How to complete this task. Below are some records. Print exactly the lines between the one holding "Cu 3.847 5.172 10.024" and the one holding "Cu 2.54 5.877 13.888", inclusive, and nothing else.

Information shown.
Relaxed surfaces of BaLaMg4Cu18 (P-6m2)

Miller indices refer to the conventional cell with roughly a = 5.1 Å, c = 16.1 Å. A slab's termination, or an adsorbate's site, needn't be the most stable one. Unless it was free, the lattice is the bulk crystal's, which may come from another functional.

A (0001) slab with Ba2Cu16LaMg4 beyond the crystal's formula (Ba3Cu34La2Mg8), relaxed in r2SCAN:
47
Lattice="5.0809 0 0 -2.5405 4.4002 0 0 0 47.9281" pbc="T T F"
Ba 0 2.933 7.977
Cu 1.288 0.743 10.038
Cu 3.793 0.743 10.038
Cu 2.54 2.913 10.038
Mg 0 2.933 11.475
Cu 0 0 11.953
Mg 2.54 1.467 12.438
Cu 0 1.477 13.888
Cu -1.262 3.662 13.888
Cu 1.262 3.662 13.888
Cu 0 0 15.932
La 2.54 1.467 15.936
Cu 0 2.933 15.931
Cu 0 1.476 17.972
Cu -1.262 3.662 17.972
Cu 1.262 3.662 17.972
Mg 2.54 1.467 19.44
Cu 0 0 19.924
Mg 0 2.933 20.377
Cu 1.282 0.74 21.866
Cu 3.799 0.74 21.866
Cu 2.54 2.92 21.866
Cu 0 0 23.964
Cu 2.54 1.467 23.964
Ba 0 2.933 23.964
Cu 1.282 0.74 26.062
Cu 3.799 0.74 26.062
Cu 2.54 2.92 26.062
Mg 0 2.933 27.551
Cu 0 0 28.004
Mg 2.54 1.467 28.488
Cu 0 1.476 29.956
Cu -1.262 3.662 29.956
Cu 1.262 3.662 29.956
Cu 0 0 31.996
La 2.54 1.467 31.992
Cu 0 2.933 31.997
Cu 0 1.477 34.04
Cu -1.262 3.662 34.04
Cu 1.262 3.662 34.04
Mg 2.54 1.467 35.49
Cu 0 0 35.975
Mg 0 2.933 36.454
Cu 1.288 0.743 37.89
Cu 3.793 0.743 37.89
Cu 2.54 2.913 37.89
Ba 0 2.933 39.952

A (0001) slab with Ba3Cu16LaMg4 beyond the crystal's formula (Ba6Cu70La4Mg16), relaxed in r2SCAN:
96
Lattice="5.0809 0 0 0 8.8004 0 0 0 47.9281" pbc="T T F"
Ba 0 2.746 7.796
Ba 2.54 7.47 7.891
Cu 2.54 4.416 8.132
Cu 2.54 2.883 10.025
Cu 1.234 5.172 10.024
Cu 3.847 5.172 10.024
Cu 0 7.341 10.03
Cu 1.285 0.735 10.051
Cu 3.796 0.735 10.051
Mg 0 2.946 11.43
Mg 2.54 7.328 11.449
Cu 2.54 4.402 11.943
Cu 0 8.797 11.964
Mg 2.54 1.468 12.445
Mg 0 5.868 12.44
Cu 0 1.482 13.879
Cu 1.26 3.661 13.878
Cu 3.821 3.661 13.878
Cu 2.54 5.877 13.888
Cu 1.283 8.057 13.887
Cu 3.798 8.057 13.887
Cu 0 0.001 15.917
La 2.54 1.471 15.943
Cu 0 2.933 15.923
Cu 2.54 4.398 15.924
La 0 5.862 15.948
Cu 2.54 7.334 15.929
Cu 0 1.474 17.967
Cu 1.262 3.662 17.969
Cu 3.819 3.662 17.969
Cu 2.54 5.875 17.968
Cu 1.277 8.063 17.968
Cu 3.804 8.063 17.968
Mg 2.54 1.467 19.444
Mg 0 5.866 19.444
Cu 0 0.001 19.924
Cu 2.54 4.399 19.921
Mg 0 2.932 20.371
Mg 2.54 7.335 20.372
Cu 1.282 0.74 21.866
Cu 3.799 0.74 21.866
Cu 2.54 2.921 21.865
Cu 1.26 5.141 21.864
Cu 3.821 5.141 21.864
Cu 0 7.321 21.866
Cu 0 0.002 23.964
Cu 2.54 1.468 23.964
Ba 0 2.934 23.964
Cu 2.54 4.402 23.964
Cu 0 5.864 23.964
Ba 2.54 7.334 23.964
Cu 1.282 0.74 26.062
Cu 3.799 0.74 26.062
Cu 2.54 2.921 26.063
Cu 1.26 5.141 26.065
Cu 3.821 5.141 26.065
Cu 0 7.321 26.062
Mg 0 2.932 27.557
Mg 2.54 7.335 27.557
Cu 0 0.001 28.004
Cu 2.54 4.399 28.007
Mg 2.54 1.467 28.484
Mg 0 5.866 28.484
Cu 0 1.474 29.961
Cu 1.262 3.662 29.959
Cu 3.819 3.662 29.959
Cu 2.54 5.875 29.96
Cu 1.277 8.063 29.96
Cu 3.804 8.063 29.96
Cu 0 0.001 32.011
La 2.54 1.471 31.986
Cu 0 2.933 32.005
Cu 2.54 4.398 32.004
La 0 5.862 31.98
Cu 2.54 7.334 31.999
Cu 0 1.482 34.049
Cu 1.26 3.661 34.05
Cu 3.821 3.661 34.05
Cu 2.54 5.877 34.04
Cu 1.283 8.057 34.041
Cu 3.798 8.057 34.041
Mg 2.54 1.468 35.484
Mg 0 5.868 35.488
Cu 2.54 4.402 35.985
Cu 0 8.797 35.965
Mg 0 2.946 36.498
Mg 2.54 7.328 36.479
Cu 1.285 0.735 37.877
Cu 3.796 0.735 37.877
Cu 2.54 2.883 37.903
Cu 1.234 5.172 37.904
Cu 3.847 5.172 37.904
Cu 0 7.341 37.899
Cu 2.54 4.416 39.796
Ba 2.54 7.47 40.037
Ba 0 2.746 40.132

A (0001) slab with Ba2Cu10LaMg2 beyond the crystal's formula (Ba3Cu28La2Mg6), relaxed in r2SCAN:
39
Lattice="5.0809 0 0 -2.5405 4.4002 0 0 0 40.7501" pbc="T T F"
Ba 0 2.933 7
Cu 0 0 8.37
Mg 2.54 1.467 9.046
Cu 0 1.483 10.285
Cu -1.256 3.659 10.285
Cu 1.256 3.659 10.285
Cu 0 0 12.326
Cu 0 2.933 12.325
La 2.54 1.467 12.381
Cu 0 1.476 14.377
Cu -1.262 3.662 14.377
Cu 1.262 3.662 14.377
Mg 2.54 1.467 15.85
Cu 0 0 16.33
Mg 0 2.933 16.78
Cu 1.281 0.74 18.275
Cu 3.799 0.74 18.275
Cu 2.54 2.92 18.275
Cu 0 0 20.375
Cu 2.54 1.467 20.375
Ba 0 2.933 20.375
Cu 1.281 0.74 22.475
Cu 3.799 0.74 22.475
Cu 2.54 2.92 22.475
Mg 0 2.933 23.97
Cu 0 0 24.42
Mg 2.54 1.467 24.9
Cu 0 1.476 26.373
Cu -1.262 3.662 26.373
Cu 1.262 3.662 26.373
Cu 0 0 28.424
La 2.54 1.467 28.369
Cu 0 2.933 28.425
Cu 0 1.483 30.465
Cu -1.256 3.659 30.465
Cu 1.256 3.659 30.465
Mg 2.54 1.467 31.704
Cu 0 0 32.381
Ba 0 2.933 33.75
--
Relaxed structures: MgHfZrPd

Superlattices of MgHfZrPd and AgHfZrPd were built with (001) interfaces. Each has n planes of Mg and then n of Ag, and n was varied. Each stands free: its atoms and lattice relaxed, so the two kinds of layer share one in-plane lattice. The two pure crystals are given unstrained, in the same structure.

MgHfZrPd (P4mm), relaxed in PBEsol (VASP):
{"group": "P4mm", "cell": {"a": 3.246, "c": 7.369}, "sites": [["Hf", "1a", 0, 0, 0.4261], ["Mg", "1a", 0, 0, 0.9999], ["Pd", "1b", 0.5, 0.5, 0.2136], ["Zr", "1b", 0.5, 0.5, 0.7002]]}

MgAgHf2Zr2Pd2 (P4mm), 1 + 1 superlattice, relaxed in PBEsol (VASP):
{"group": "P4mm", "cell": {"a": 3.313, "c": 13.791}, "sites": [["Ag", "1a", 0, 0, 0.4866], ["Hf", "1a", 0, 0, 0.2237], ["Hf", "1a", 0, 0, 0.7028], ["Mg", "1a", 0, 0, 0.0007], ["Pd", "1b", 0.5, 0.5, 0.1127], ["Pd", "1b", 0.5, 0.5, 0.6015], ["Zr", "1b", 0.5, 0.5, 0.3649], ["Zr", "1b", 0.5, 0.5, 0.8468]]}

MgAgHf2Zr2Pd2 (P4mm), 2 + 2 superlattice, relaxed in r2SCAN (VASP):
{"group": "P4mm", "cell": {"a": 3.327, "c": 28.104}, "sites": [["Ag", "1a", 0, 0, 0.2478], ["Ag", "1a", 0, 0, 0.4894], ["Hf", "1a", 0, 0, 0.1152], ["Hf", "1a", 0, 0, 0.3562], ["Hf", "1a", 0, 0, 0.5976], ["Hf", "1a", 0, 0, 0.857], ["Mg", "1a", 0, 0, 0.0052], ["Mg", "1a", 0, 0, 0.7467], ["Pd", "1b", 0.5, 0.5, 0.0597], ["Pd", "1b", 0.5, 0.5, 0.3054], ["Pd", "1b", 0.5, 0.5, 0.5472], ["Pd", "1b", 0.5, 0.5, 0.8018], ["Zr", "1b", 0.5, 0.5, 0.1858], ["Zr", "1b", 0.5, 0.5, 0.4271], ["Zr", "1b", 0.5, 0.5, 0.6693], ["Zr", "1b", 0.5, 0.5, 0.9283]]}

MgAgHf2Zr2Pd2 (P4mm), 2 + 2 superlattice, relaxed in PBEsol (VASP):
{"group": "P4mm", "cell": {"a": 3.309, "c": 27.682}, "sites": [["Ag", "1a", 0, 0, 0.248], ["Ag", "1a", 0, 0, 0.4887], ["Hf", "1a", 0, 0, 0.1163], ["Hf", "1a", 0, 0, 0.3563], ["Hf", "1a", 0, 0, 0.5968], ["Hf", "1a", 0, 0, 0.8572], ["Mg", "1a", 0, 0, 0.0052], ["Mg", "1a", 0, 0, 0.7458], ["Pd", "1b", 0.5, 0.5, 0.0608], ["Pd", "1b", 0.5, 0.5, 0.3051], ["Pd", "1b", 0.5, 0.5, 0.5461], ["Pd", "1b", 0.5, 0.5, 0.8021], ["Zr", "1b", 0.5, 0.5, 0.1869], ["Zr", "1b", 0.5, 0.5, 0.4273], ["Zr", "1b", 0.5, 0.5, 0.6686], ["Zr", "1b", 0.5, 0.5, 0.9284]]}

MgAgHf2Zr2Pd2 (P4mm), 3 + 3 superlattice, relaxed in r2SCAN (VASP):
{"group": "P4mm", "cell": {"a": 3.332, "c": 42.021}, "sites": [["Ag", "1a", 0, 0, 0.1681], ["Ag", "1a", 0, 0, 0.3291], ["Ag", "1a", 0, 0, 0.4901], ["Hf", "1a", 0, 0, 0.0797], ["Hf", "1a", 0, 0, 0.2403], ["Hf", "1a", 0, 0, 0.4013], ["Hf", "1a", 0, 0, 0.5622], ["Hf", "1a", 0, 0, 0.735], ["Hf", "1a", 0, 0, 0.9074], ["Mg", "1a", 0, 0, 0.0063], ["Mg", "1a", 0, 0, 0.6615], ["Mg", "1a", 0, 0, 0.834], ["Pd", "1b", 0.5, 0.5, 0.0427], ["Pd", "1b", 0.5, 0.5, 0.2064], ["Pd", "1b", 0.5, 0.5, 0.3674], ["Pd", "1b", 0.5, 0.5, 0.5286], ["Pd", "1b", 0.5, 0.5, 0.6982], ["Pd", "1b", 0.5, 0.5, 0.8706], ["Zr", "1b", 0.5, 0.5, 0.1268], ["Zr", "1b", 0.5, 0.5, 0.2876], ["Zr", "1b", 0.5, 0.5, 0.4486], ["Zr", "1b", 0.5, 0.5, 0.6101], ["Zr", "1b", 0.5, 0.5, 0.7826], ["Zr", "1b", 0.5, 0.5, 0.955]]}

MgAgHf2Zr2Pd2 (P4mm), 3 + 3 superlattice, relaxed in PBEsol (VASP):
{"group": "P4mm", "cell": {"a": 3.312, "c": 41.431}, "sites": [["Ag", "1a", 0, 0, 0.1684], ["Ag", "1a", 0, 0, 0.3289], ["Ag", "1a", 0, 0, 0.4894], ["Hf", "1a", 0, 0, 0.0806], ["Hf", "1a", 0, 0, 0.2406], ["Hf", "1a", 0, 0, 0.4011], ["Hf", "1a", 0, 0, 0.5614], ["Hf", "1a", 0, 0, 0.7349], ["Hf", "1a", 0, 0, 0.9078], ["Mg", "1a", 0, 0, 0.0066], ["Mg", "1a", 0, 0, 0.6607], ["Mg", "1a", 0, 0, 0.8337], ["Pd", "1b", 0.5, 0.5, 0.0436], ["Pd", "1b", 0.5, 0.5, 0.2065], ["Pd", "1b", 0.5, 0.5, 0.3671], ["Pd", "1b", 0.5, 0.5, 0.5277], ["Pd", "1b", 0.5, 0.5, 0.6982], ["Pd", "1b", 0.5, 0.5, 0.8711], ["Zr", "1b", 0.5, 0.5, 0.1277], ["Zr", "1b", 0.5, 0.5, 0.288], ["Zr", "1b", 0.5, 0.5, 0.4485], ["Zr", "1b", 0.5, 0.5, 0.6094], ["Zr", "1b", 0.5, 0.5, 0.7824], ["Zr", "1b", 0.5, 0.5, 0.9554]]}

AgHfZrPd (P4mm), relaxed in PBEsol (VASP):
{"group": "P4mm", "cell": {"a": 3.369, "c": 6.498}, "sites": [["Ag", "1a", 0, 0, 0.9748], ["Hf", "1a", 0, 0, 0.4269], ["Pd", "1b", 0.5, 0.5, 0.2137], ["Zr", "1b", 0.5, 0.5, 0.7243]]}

Output for this exercise.
Cu 3.847 5.172 10.024
Cu 0 7.341 10.03
Cu 1.285 0.735 10.051
Cu 3.796 0.735 10.051
Mg 0 2.946 11.43
Mg 2.54 7.328 11.449
Cu 2.54 4.402 11.943
Cu 0 8.797 11.964
Mg 2.54 1.468 12.445
Mg 0 5.868 12.44
Cu 0 1.482 13.879
Cu 1.26 3.661 13.878
Cu 3.821 3.661 13.878
Cu 2.54 5.877 13.888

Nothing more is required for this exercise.